US Import Duties on Chinese Auto Parts — 2026 Updated Rates
Section 301, MFN tariffs, and what brake importers actually pay landed.
US importers of Chinese auto parts pay several layers of duty. The total varies from 5% to 32% depending on the part category and Section 301 status. Here's the current 2026 picture and how to budget accurately.
The four duty layers
Every shipment from China to the US gets evaluated against:
- MFN (Most Favored Nation) base duty — the standard tariff for the HS code
- Section 301 tariffs — 25% on List 3 goods, 7.5% on List 4A goods (China-specific)
- Section 232 — steel/aluminum tariffs (applies to a few raw inputs, rarely to finished parts)
- Antidumping/countervailing (ADD/CVD) — case-specific, applies to certain product categories
| HS Code | Description | MFN | 301 | Total | |---------|-------------|------|------|-------| | 8708.30.50 | Brake pads, rotors, drums | 2.5% | 25% (List 3) | 27.5% | | 8708.40.75 | Brake calipers, master cylinders | 2.5% | 25% | 27.5% | | 8708.99.81 | Other brake parts (hoses, etc.) | 2.5% | 25% | 27.5% | | 9032.89.60 | ABS sensors / electronic controls | varies | 7.5% (4A) | varies |
Most brake hardware lands in the same 27.5% total bucket. Plan accordingly.
How duty is calculated
Duty is calculated on CIF value (Cost + Insurance + Freight) at the port of entry. Not just the FOB invoice value.
Example for $10,000 FOB shipment of brake pads:
- FOB invoice: $10,000
- Ocean freight: $1,800 (Shanghai → LA)
- Insurance: $50
- CIF value: $11,850
- MFN duty (2.5%): $296
- Section 301 (25%): $2,963
- Total duty: $3,259
What's NOT covered by Section 301
Some categories were excluded or moved off the list. As of early 2026:
- Most electric vehicle components (different list, different rates)

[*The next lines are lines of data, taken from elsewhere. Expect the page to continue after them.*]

Formula & Symmetry & Case & Functional & Remark & Formation energy [eV] \\
\hline
GaAl$_{4}$B$_{3}$P$_{8}$ & Cm & neutral V$_{\mathrm{Al}}$ (site 3 of 3), 32-atom cell, chemical potentials of the pure elements & PBEsol & doubtful: the cell, or its vacuum, may be too small for this result & 2.37 \\
In5AlN3P3 & P3m1 & neutral In-on-P antisite (site 3 of 3), 36-atom cell, from the pure elements & SG4 & doubtful: it includes the strain energy of another functional's geometry & 3.43 \\
Ba$_{8}$Bi$_{5}$Se & I-4 & neutral V$_{\mathrm{Bi}}$ (site 1 of 2), 28-atom cell, chemical potentials of the pure elements & optB88-vdW & doubtful: it includes the strain energy of another functional's geometry & 1.65 \\
Nb$_{3}$VN$_{4}$ & P3m1 & neutral v$_{\mathrm{N}}$ (site 3 of 4), 32-atom cell, chemical potentials of the pure elements & HSE06 & doubtful: it includes the strain energy of another functional's geometry & 2.31 \\
Ca$_{2}$AgZn$_{4}$Ge$_{3}$ & P-4m2 & neutral V$_{\mathrm{Ca}}$, 30-atom cell, chemical potentials of the pure elements & PBEsol & - & 2.98 \\
Sr$_{2}$HgP$_{2}$ & Cmc2$_{1}$ & neutral V$_{\mathrm{Sr}}$ (5-fold site), 30-atom cell, chemical potentials of the pure elements & BEEF-vdW & doubtful: it includes the strain energy of another functional's geometry & 4.30 \\
ordered In$_{0.5}$Ga$_{0.5}$P$_{0.25}$Sb$_{0.75}$ & R-3m & neutral Ga$_{\mathrm{Sb}}$ (next to 6 Ga), 32-atom cell, chemical potentials of the pure elements & PBEsol & doubtful & 0.14 \\
Hf$_{3}$Rh$_{4}$In & R-3m & neutral V$_{\mathrm{Hf}}$ (14-fold site), 32-atom cell, chemical potentials of the pure elements & AM05 & doubtful: it includes the strain energy of another functional's geometry & 2.91 \\
Sc6As3SeS2 & C2/m & neutral Sc vacancy (next to 3 As, 2 S and 1 Se), 36-atom cell, from the pure elements & r²SCAN & - & 2.30 \\
ordered In$_{0.25}$Al$_{0.75}$As$_{0.25}$Sb$_{0.75}$ & Pm & neutral V$_{\mathrm{In}}$, 32-atom cell, chemical potentials of the pure elements & PET-OMat-S (machine-learned potential) & - & 2.08 \\
Ba3FeTa2O9 & P-3m1 & neutral O vacancy (next to 2 Ta), 30-atom cell, from the pure elements & r²SCAN & doubtful: the reference from which the result counts may be unsound & 6.56 \\
MnFe$_{5}$CoNi & Immm & neutral V$_{\mathrm{Ni}}$, 32-atom cell, chemical potentials of the pure elements & PBEsol & - & 1.74 \\
SnGeSi2O8 & P-4 & neutral Sn vacancy, 48-atom cell, from the pure elements & PET-OMat-S (machine-learned potential) & - & 9.12 \\
ordered Mg$_{0.4}$Hg$_{0.2}$Zn$_{0.4}$Se & Cm & neutral V$_{\mathrm{Zn}}$ (site 1 of 2), 30-atom cell, chemical potentials of the pure elements & SOGGA & doubtful: it includes the strain energy of another functional's geometry & 3.40 \\
Ga$_{6}$PAs$_{4}$Sb & Pmm2 & neutral V$_{\mathrm{Ga}}$ (site 4 of 6), 24-atom cell, chemical potentials of the pure elements & LDA & doubtful: it includes the strain energy of another functional's geometry & 3.17 \\
ordered Mg$_{0.4}$Cd$_{0.6}$S$_{0.6}$Te$_{0.4}$ & Cm & neutral H$_{\mathrm{i}}$, 30-atom cell, chemical potentials of the pure elements & HSE06 & doubtful: it includes the strain energy of another functional's geometry & 1.43 \\
Y$_{6}$PAs$_{5}$ & C2/m & neutral V$_{\mathrm{As}}$ (site 1 of 3), 36-atom cell, chemical potentials of the pure elements & PET-OMat-S (machine-learned potential) & - & 3.00 \\
Zr$_{2}$O & P312 & neutral V$_{\mathrm{O}}$ (site 3 of 5), 36-atom supercell, Zr-rich conditions & SevenNet-l3i5 (machine-learned potential) & - & -0.59 \\
Ba$_{2}$Au$_{3}$Si & Pmm2 & neutral V$_{\mathrm{Ba}}$ (next to 8 Au and 4 Si), 24-atom cell, chemical potentials of the pure elements & r²SCAN & - & 3.41 \\
ordered Na$_{0.5}$Li$_{0.5}$SnBr$_{3}$ & R3 & neutral V$_{\mathrm{Br}}$ (site 2 of 2), 30-atom cell, chemical potentials of the pure elements & r²SCAN & doubtful: it includes the strain energy of another functional's geometry & 2.90 \\
TiNbMo6 & P4/mmm & neutral Ti vacancy, 32-atom cell, from the pure elements & SevenNet-0 (machine-learned potential) & - & 3.14 \\
Nb$_{2}$VWC$_{3}$ & R3m & neutral v$_{\mathrm{C}}$ (site 3 of 3), 28-atom cell, chemical potentials of the pure elements & N12 & doubtful: it includes the strain energy of another functional's geometry & 2.69 \\
LaRh$_{2}$B$_{2}$N & I4/mmm & neutral V$_{\mathrm{La}}$, 30-atom cell, chemical potentials of the pure elements & PET-MAD-S 1.6 (machine-learned potential) & - & 4.21 \\
Ca$_{2}$Rh$_{3}$NiGa$_{4}$ & P-4m2 & neutral Ca$_{\mathrm{i}}$, 30-atom cell, chemical potentials of the pure elements & PBEsol & - & 2.71 \\
MnAu5Zn2 & Pbam & neutral Mn-on-Zn antisite, 32-atom cell, from the pure elements & HSE06 & doubtful: it includes the strain energy of another functional's geometry & -0.27 \\
SrZrGeO$_{5}$ & C2/c & neutral Li$_{\mathrm{i}}$, 32-atom cell, chemical potentials of the pure elements & PBEsol & - & 0.52 \\
Nb2Ir9Rh & P4/mmm & neutral Ir vacancy (site 4 of 4), 48-atom cell, from the pure elements & MACE-MPA-0 (machine-learned potential) & - & 2.28 \\
Ta$_{3}$Cu$_{2}$ & I4/mmm & neutral V$_{\mathrm{Ta}}$ (9-fold site), 25-atom supercell, Cu-rich conditions & PET-OMat-S (machine-learned potential) & - & 2.56 \\
MgPbSn2Te4 & P2/m & neutral Pb-on-Te antisite (next to 1 Mg, 2 Pb and 3 Sn), 32-atom cell, from the pure elements & PBEsol & - & 1.72 \\
wurtzite InN & - & neutral V$_{\mathrm{N}}$, 36-atom supercell, In-rich conditions & r²SCAN & - & 1.63 \\
CsCdN$_{3}$O$_{6}$ & R3 & neutral N$_{\mathrm{i}}$, 33-atom cell, chemical potentials of the pure elements & PBEsol & - & 2.30 \\
Ta$_{2}$Ru$_{3}$Co$_{3}$ & P4mm & neutral V$_{\mathrm{Ru}}$ (next to 4 Co, 4 Ru and 4 Ta), 32-atom cell, chemical potentials of the pure elements & r²SCAN & - & 2.41 \\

First-principles data

At the optPBE-vdW level, Na2OsRuF12 in C2, No. 5 shows a calculated energy band gap of 0.52 eV.

According to SCAN, a (010) slab of LiMgInO3 in Imm2, No. 44 (6.4 Å thick film) has a calculated energy band gap of 2.75 eV.

According to MGGAC, a neutral missing selenium atom (site 3 of 4) in CuIn5Se8 in C2, No. 5 (supercell size: 28 atoms) has a calculated largest eigenvalue gap in the neighborhood of the Fermi level of 1.107 eV and a calculated highest occupied to lowest unoccupied eigenvalue gap of 1.107 eV. Experimentally, undoped CuIn5Se8 (phase not stated) has a band gap of 1.15 eV.

According to PET-OMat-S (machine-learned potential), Bi substituting for Se (4-fold site) in Cr4TiSe8 in P-3m1 (1 in 16) has a substitutional energy of 1.59 eV.

According to HSE06+D3(BJ), AgNCO in P21/m, No. 11 has a calculated largest eigenvalue gap in the neighborhood of the Fermi level of 4.465 eV and a calculated highest occupied to lowest unoccupied eigenvalue gap of 4.465 eV.

According to DFT (r2SCAN), Hf2PtAu in P21/m, No. 11 has a density of states within about 0.2 eV of the Fermi energy of 0.547 states/eV per atom.

According to vdW-DF2, a (100) slab of MnAuZn2 in I-4m2, No. 119 (4.0 Å thick film) (remark: doubtful) has a spin polarisation of the electronic states near the Fermi level of -38.95 %.

At the r²SCAN+D3(BJ)-ATM level, a neutral missing calcium atom in BaCaSbBr in R-3m, No. 166 (supercell size: 32 atoms) shows a net spin magnetic moment per cell of 2 μB and a largest on-site spin moment of 0.313 μB.

According to MACE-MPA-0 (machine-learned potential), oxygen-site sulfur in Y3InO in P63/mmc, No. 194 (sublattice concentration 1/6) has a substitutional energy of 3.09 eV.

At the SevenNet-l3i5 (machine-learned potential) level, Nb4MnFe3 in Im-3m, No. 229 shows an excess enthalpy over a mechanical mixture of Pm-3m NbMn and Pm-3m NbFe of -27.96 meV atom⁻¹.

At the vdW-DF2 level, AlGa3S6 in Cm shows an enthalpy of formation of -0.89 eV per atom.

According to hybrid DFT (HSE06), oxygen-site sulfur (site 1 of 4) in Zn2Si3O8 in C2/m, No. 12 (sublattice concentration 1/24) has a calculated largest eigenvalue gap in the neighborhood of the Fermi level of 4.797 eV and a calculated highest occupied to lowest unoccupied eigenvalue gap of 4.797 eV.

According to r²SCAN+D3(BJ)-ATM+SOC, a (101) slab of Sr4Ag in I4/m, No. 87 (11.2 Å thick film) (remark: doubtful: it includes the strain energy of another functional's geometry) has an E_surf of 0.55 J/m².

According to PET-MAD-S 1.6 (machine-learned potential), a neutral nitrogen antisite on the carbon site in Y4CNO2 in I4/mmm, No. 139 (32-atom supercell, elemental reference states) has a formation energy E_f of -2.49 eV.

According to DFT (PBEsol), Y4Cu4O4Se3S in I4mm has an average electron effective mass of 0.25 m₀.

According to SevenNet-0 (machine-learned potential), BaPd4B in Pnma, No. 62 has an enthalpy of formation of -0.54 eV per atom.

According to HSE06+D3(BJ), a neutral missing selenium atom (site 1 of 5) in Ga8TeSe5S2 in P3m1, No. 156 (supercell size: 48 atoms) has a calculated largest eigenvalue gap in the neighborhood of the Fermi level of 0.676 eV and a calculated highest occupied to lowest unoccupied eigenvalue gap of 0.676 eV.

At the DFT (r2SCAN) level, a (001) surface slab of Y5Ir2 (thickness ≈ 7 Å) shows a calculated energy band gap of 0.00 eV.

According to PBEsol+DMFT, VSnS4 in C2/m, No. 12 has a maximum PM-phase persistent d-shell moment of 0.664 μB, a largest instantaneous d-electron local moment of 1.863 μB and a quasiparticle mass renormalization of 1.535.

At the optB88-vdW level, a (110) slab of Y2IrIn in P4/mmm, No. 123 (12.1 Å thick film) (remark: doubtful: it includes the strain energy of another functional's geometry) shows an E_surf of 1.24 J/m².

According to hybrid DFT (HSE06), Ga substituting for In (site 3 of 5) in In5AlN5As in P1 (1 in 10) (remark: doubtful: it includes the strain energy of another functional's geometry) has a substitutional energy of -0.21 eV.

According to optPBE-vdW, a neutral missing nickel atom in Ru2CoNi2Al5 in P4/mmm, No. 123 (supercell size: 40 atoms) has a density of states within about 0.4 eV of the Fermi energy of 0.510 states/eV per atom, a spin polarisation of the electronic states near the Fermi level of 3.58 % and a largest on-site spin moment of 0.467 μB.

At the r²SCAN+rVV10 level, manganese-site zinc in Ti2MnIr2CoAl2 in P-4m2, No. 115 (sublattice concentration 1/4) (remark: doubtful) shows a density of states within about 0.4 eV of the Fermi energy of 0.336 states/eV per atom, a spin polarisation of the electronic states near the Fermi level of 33.65 %, a net spin magnetic moment per cell of 6.999 μB and a largest on-site spin moment of 3.698 μB.

According to DFT (r2SCAN), a (100) slab of MgPdGa in Pnma, No. 62 (5.8 Å thick film) has an E_surf of 1.09 J/m².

- Some safety-critical sensors (ABS, airbag) on List 4A only — 7.5%, not 25%
- Specific exclusions granted via USTR exclusion process (case-by-case, expire periodically)
MPF and HMF
On top of duty:
- MPF (Merchandise Processing Fee): 0.3464% of cargo value, min $32 / max $634 per shipment
- HMF (Harbor Maintenance Fee): 0.125% of cargo value (for sea freight only)
- MPF: $41
- HMF: $15
- Total small fees: $56
Customs broker fees
Required for any commercial import. Plan $125-300 per shipment for standard brake imports. More for hazmat (brake fluid is hazmat — DOT-3 / DOT-4) or oversized cargo.
ADD/CVD risk by category
Antidumping and countervailing duty cases sometimes target specific Chinese auto parts. Current cases relevant to brake importers:
- Light truck and passenger tires from China — high ADD, but doesn't directly hit brakes
- Wheel rims — ADD active, doesn't hit brakes
- No active ADD/CVD on brake pads, rotors, or calipers as of Q1 2026
The $800 de minimis question
US "de minimis" allows entry of shipments under $800 free of duty. Some sellers try to game this by splitting orders.
Reality:
- The de minimis applies to per-shipment value, not annual
- CBP audits "structuring" — multiple sub-$800 shipments to same buyer get treated as one shipment
- For commercial importers, this is not a viable strategy
- Trump-era reforms reduced de minimis effectiveness for Chinese-origin goods specifically
How to budget total landed cost
Rule of thumb for Chinese brake imports to US west coast:
- FOB invoice: 100%
- Ocean freight: 12-18%
- Insurance: 0.5%
- Duty (MFN + 301): 27.5% of CIF
- Broker + port fees: 1-2%
- Inland trucking (LA → Atlanta): 5-8%
That means a $5.50/set FOB brake pad costs you $8.50-9.00 landed in your warehouse. Price your wholesale and retail accordingly.
What's changing in 2026
Watch for:
- Periodic Section 301 review (next major review window) — could result in tariff changes for some HS codes
- Possible expansion of Section 232 to cover finished automotive components
- ADD/CVD cases — historically filed against Chinese goods every 3-6 months in some category
Free trade alternatives
If Section 301 economics are killing your business model:
- Mexico — USMCA preferential treatment. Many Chinese factories now have Mexico operations specifically for this.
- Vietnam, Thailand — capable brake manufacturing, no Section 301 (but still MFN duty)
- Eastern Europe — for niche premium products, sometimes competitive
Bottom line
Plan for 27.5% total duty on most brake components from China. Build that into your wholesale and retail pricing from day one. Don't try to dodge it through structuring or misclassification — both end badly. If margins are too thin, evaluate Mexico or Vietnam sourcing through your existing Chinese supplier relationships.